4.Signal integrity analysis modeling
Reasonable circuit modeling simulation is the most common signal integrity solution. In high-speed circuit design, simulation analysis is increasingly showing its superiority. It provides designers with accurate and intuitive design results, making it easy to find problems early and make modifications in time, thereby shortening design time and reducing design costs. There are three commonly used models: SPICE model, IBIS model, and Verilog-A model.

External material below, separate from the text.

Formula	Space group	Theory	Colour CIELAB (L*)
ZrIr2Au	No. 119	ML-DFT (r2SCAN)	79
Li17Si12	Fdd2	ML-DFT (r2SCAN)	70
Mn2Al3Ga5Ag4	Pm-3m	ML-DFT (r2SCAN)	84
Sr3In4Ge2	No. 12	ML-DFT (r2SCAN)	78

SPICE is a powerful general-purpose analog circuit simulator. It consists of two parts: model equations (Model Equation) and model parameters (Model Parameters). Since the model equation is provided, the SPICE model can be closely connected with the simulator algorithm, which can obtain better analysis efficiency and analysis results; the IBIS model is a model specifically used for digital signal integrity analysis at the PCB board level and system level. It uses I/V and V/T tables to describe the characteristics of digital integrated circuit I/O units and pins. The analysis accuracy of the IBIS model mainly depends on the number of data points and data accuracy of the 1/V and V/T tables. Compared with the SPICE model, the IBIS model has a small amount of calculation.
5.Simulation Verification
Use the asynchronous transceiver example circuit to show the results. In the simulation environment, set the excitation signal to 50 ns, the power supply to 5V, and other settings to default. Simulate the U3-5 pin of the RTSB network. The simulation is shown in Figure 3: Curve a is the signal waveform before termination, and it can be seen that there is serious signal reflection; curves b and c are the signal waveforms after the ground termination resistor, and the termination resistance values are different; curve d is the signal waveform after the Thevenin termination. It can be seen from the figure that the termination resistor can basically eliminate the reflection. The disadvantage is that the termination resistor to the ground causes the ground high level voltage to drop, and the termination resistor to the power supply causes the power supply low level to increase.
6.Conclusion
Based on the continuous development of microelectronics technology, the use of high-speed devices and the design of high-speed digital systems are increasing. The system data rate, clock rate and circuit density are constantly increasing, and the design requirements for PCB boards are also getting higher and higher, especially the signal integrity problem. To ensure that the PCB has good signal integrity, it is necessary to integrate multiple influencing factors, reasonably layout and wiring, so as to improve product performance.